ASSIGNED TASK - From the text on lead-acid batteries, please list all the factors that it says accelerate the "aging" process.

A battery is created when two different metals such as Lead Dioxide (Pb O2), the positive plates, and Sponger lead (Pb), the negative plates, are immersed in Sulfuric Acid (H2SO4), the electrolyte. A typical lead-acid battery produces approximately 2.1 volts per
cell. The chemical action between the metals and the electrolyte creates the electrical energy, that flows from the battery as soon as there is a load, such a light bulb, between the positive and negative terminals.
The electrical current flows as charged portions of acid (ions) between the battery plates and as electrons through the external circuit. The action of the lead-acid storage battery is determined by chemicals used, temperature, and load.
Normally a battery "ages" as the active positive plate material sheds (or flakes off) due to the expansion and contraction that occurs during the
discharge and recharge cycles, the positive grid metal corrodes in the electrolyte,
or the negative grid shrinks. Deep discharges, heat, vibration, over charging, or non-use accelerate this "aging" process. Sediment or "mud" builds up in the bottom of the case and the can short the
cell out. Another major cause of premature battery failure is sulfation. When batteries are stored discharged or stored fully charged for over three months without being recharged, the plates slow
discharge and become coated with hard and dense layer of
lead sulfate. Over time, the battery can not be recharged.
Using tap water to refill batteries can produce calcium sulfate, which also will coat the plates. Recharging a sulfated battery is like trying to wash your hands with
gloves on. When the active material in the plates can no longer sustain a
discharge current and the battery "dies".
Most of the "defective" batteries that are returned to the manufacturer during free placement warranty periods are good. This suggests that most sellers of new batteries do not know how or take the time to properly load test or
recharge batteries.
3. HOW DO I TEST A BATTERY?

RECORDS -
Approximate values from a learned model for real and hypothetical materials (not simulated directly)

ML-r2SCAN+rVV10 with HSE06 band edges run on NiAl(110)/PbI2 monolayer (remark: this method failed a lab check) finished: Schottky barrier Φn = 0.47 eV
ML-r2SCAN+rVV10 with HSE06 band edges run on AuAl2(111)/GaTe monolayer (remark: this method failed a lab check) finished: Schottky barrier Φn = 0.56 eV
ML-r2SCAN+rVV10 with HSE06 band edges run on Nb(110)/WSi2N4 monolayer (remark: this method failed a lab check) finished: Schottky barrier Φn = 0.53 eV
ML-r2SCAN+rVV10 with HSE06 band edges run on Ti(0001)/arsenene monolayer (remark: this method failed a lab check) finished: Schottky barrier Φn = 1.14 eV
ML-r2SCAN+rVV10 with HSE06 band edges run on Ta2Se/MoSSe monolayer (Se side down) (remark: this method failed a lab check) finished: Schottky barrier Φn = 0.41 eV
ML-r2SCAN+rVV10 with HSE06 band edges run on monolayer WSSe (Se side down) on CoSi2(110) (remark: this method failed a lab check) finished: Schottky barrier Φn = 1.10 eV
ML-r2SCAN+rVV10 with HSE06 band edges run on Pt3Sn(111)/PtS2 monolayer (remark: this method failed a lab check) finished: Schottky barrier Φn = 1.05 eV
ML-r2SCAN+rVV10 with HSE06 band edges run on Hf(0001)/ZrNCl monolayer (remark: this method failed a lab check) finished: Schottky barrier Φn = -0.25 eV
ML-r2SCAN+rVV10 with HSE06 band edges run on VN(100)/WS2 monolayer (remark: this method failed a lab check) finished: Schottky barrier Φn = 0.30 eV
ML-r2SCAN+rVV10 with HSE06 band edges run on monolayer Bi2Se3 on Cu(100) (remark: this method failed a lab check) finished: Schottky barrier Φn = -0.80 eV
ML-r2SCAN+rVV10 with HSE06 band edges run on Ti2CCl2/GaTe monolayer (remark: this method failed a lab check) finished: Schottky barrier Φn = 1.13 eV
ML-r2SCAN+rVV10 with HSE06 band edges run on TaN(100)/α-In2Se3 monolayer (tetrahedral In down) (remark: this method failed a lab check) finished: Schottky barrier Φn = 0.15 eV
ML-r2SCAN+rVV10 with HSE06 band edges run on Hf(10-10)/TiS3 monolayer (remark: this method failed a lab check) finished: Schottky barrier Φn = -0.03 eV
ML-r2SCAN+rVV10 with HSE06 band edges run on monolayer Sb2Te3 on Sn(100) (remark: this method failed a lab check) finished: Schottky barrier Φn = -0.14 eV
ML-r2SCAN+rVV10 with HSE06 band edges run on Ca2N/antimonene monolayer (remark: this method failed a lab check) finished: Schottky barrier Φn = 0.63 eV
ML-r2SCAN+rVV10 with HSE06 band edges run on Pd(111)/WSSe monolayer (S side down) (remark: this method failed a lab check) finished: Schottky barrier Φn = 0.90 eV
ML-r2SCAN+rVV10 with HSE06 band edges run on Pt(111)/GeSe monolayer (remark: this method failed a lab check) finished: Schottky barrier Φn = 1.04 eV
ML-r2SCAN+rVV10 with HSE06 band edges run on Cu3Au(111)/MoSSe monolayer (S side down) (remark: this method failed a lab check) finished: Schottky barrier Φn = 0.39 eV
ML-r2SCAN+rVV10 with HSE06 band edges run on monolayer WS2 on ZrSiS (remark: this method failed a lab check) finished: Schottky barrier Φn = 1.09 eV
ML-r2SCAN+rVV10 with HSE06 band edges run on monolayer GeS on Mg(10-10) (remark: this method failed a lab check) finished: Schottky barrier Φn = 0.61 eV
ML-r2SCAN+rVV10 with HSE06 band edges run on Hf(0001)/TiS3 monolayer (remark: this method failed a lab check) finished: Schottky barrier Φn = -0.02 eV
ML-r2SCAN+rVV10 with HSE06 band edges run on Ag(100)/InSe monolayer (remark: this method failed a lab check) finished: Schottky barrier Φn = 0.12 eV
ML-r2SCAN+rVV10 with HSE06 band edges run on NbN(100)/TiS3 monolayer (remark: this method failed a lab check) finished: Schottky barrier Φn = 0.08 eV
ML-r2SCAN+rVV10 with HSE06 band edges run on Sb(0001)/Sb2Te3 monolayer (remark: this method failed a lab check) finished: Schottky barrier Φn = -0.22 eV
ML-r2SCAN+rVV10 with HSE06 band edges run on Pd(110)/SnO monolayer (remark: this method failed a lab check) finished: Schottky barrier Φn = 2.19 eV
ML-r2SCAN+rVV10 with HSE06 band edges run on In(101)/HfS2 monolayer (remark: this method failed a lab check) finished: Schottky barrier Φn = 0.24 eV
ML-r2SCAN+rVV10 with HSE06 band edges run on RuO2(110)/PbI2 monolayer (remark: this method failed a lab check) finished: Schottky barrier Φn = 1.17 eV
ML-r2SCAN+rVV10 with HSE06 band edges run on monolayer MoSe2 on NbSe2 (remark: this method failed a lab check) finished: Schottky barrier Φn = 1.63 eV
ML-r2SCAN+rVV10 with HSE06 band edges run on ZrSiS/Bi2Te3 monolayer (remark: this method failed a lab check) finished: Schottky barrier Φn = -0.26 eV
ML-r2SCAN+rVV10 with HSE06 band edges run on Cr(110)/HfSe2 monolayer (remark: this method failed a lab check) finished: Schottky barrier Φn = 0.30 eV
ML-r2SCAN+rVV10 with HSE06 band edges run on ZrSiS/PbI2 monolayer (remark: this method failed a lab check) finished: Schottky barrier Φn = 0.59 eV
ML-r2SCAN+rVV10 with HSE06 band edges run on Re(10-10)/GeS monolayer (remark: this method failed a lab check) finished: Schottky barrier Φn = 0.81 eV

TASK ANSWER - Deep discharges, heat, vibration, over charging, and non-use.